(What is being asked): For the listing below, print exactly the lines from the line with "GaRhSr (P4/nmm), (101) slab, t_film = 15.0 Å" to the line with "functional: MS-B86bl", both included, and nothing beyond them.

(Data shown):
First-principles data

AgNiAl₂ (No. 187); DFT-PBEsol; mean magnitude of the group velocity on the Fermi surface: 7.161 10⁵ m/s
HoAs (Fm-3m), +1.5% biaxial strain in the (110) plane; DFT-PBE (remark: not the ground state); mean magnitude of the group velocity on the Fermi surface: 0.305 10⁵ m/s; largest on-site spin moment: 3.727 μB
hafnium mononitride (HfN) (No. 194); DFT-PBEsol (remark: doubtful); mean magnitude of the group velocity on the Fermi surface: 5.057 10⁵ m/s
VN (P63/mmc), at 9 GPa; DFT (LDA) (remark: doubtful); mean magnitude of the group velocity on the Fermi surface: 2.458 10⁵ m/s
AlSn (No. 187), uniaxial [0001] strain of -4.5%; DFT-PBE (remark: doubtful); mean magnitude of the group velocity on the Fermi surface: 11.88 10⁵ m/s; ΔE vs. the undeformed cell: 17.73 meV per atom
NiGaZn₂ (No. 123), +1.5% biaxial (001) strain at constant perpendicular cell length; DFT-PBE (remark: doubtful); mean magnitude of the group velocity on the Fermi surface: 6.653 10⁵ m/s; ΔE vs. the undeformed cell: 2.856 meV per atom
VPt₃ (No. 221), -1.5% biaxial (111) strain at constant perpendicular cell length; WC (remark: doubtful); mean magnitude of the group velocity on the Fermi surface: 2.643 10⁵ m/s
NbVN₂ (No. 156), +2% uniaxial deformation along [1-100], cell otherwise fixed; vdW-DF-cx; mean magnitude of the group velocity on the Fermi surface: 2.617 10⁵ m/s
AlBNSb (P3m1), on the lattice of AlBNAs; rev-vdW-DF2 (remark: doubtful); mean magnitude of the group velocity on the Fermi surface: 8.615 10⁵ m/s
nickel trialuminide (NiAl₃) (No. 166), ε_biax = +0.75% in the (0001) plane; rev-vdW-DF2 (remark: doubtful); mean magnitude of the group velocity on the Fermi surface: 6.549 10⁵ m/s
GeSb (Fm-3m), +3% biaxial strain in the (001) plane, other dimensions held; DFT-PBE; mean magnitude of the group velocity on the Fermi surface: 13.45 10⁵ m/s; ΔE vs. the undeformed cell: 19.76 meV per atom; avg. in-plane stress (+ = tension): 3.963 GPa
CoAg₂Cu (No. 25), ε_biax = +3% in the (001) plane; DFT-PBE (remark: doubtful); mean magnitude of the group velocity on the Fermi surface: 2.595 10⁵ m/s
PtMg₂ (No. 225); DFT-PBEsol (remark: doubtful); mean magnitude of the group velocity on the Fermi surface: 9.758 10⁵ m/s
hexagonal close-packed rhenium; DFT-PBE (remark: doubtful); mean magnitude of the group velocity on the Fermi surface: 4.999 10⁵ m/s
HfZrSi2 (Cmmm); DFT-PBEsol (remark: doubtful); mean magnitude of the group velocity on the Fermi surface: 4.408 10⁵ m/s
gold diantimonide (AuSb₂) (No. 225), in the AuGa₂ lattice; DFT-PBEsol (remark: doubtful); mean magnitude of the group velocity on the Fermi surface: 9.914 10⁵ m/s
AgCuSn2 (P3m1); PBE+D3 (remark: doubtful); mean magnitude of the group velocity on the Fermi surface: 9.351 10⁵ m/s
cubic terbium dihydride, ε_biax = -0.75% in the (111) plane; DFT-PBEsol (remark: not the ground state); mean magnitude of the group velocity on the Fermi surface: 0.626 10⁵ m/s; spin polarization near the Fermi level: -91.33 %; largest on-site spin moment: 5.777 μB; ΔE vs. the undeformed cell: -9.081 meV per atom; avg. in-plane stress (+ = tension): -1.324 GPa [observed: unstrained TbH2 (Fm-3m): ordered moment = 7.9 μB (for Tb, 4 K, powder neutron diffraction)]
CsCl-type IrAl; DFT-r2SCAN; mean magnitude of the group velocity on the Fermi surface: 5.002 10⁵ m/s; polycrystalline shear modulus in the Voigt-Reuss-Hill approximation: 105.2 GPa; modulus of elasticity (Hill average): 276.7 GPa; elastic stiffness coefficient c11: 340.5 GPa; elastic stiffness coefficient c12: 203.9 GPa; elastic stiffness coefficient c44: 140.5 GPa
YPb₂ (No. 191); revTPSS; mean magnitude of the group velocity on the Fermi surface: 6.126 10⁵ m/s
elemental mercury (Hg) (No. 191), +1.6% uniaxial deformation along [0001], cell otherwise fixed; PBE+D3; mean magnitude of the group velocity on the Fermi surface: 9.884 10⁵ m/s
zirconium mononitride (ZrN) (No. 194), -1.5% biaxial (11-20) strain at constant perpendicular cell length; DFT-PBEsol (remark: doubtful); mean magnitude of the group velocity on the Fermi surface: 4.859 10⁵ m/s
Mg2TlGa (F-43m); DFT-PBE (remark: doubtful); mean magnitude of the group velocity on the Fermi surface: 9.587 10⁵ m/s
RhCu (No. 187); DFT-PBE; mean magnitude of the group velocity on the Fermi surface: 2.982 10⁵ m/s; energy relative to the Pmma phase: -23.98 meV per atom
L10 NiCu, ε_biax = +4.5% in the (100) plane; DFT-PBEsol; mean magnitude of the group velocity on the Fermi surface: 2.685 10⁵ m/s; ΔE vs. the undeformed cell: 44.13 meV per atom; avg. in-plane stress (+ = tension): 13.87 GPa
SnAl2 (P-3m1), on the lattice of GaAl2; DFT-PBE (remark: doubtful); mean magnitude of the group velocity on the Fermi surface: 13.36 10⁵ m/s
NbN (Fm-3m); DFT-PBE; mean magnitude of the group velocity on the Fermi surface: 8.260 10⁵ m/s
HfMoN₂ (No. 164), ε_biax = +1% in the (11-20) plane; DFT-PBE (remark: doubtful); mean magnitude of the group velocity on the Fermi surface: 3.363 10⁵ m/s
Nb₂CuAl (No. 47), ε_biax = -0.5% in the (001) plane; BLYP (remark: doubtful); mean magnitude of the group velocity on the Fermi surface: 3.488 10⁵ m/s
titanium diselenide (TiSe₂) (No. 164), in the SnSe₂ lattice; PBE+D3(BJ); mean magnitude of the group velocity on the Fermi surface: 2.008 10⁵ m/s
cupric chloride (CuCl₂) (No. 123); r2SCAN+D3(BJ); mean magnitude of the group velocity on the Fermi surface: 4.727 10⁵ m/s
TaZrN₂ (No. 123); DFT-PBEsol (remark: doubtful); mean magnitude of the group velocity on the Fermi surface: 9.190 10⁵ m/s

--

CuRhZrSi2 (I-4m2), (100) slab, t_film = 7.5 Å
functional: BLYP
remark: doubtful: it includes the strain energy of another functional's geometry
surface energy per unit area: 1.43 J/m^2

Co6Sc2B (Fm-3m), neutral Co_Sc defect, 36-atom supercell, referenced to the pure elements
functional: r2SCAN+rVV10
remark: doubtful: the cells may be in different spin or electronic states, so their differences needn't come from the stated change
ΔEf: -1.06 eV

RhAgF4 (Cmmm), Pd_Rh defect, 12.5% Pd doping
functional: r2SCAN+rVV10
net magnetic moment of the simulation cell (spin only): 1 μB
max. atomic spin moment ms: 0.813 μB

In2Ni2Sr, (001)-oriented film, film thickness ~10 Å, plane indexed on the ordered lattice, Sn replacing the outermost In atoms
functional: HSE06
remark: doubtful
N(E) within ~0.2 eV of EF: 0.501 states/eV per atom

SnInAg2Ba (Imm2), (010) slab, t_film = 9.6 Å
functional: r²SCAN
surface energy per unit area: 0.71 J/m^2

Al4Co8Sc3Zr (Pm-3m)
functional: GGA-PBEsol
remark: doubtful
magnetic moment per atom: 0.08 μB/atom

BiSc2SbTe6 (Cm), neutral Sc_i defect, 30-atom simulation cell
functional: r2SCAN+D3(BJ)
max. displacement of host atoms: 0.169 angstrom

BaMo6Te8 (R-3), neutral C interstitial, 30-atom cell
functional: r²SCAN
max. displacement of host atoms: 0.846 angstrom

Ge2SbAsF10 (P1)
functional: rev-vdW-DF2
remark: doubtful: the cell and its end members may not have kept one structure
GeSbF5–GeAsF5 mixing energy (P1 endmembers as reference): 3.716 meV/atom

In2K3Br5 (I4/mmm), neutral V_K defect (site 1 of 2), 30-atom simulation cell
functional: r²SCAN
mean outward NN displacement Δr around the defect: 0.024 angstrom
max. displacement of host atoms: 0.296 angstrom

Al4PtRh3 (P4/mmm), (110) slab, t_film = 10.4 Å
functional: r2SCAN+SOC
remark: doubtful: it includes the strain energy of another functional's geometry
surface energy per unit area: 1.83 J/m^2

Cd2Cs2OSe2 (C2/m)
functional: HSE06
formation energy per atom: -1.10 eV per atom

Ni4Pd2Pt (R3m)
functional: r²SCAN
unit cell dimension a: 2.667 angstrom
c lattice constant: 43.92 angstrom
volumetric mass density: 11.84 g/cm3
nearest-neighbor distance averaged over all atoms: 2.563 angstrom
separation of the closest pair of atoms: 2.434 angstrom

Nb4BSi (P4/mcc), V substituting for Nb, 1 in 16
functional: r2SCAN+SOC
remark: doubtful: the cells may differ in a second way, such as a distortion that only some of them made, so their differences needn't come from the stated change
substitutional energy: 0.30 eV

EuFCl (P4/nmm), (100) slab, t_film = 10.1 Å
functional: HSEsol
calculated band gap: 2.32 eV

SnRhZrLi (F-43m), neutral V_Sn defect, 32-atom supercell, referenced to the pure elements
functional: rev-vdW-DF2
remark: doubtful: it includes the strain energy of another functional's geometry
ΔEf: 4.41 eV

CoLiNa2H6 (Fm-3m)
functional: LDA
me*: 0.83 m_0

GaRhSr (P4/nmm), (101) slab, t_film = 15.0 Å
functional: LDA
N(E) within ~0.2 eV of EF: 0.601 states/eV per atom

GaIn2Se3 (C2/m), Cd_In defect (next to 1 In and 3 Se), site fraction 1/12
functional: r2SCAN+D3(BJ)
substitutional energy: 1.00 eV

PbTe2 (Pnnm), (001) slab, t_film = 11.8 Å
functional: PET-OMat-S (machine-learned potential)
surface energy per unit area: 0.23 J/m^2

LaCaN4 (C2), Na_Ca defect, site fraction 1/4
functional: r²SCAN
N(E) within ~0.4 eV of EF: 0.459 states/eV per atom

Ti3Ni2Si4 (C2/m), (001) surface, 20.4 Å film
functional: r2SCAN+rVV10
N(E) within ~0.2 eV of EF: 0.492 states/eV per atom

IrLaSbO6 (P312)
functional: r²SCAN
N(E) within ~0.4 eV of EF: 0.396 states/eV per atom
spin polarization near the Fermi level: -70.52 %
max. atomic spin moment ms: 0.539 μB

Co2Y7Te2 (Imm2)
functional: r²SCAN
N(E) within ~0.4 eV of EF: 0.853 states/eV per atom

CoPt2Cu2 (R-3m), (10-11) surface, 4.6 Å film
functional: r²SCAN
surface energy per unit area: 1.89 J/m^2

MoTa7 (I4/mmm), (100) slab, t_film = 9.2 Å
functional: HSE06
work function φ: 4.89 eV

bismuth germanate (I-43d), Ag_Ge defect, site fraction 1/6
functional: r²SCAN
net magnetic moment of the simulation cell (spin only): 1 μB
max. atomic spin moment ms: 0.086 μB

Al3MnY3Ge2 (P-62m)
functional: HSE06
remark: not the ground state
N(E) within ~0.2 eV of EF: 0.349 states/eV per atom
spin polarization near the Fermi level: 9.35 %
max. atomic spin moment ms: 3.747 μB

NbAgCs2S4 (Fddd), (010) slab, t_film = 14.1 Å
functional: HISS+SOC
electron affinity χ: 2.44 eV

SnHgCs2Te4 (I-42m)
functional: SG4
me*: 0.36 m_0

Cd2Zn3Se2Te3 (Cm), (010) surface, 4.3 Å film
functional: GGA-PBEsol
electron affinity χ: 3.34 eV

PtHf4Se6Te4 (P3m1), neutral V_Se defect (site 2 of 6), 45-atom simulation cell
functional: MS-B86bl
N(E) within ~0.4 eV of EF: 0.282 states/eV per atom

(Answer to this task):
GaRhSr (P4/nmm), (101) slab, t_film = 15.0 Å
functional: LDA
N(E) within ~0.2 eV of EF: 0.601 states/eV per atom

GaIn2Se3 (C2/m), Cd_In defect (next to 1 In and 3 Se), site fraction 1/12
functional: r2SCAN+D3(BJ)
substitutional energy: 1.00 eV

PbTe2 (Pnnm), (001) slab, t_film = 11.8 Å
functional: PET-OMat-S (machine-learned potential)
surface energy per unit area: 0.23 J/m^2

LaCaN4 (C2), Na_Ca defect, site fraction 1/4
functional: r²SCAN
N(E) within ~0.4 eV of EF: 0.459 states/eV per atom

Ti3Ni2Si4 (C2/m), (001) surface, 20.4 Å film
functional: r2SCAN+rVV10
N(E) within ~0.2 eV of EF: 0.492 states/eV per atom

IrLaSbO6 (P312)
functional: r²SCAN
N(E) within ~0.4 eV of EF: 0.396 states/eV per atom
spin polarization near the Fermi level: -70.52 %
max. atomic spin moment ms: 0.539 μB

Co2Y7Te2 (Imm2)
functional: r²SCAN
N(E) within ~0.4 eV of EF: 0.853 states/eV per atom

CoPt2Cu2 (R-3m), (10-11) surface, 4.6 Å film
functional: r²SCAN
surface energy per unit area: 1.89 J/m^2

MoTa7 (I4/mmm), (100) slab, t_film = 9.2 Å
functional: HSE06
work function φ: 4.89 eV

bismuth germanate (I-43d), Ag_Ge defect, site fraction 1/6
functional: r²SCAN
net magnetic moment of the simulation cell (spin only): 1 μB
max. atomic spin moment ms: 0.086 μB

Al3MnY3Ge2 (P-62m)
functional: HSE06
remark: not the ground state
N(E) within ~0.2 eV of EF: 0.349 states/eV per atom
spin polarization near the Fermi level: 9.35 %
max. atomic spin moment ms: 3.747 μB

NbAgCs2S4 (Fddd), (010) slab, t_film = 14.1 Å
functional: HISS+SOC
electron affinity χ: 2.44 eV

SnHgCs2Te4 (I-42m)
functional: SG4
me*: 0.36 m_0

Cd2Zn3Se2Te3 (Cm), (010) surface, 4.3 Å film
functional: GGA-PBEsol
electron affinity χ: 3.34 eV

PtHf4Se6Te4 (P3m1), neutral V_Se defect (site 2 of 6), 45-atom simulation cell
functional: MS-B86bl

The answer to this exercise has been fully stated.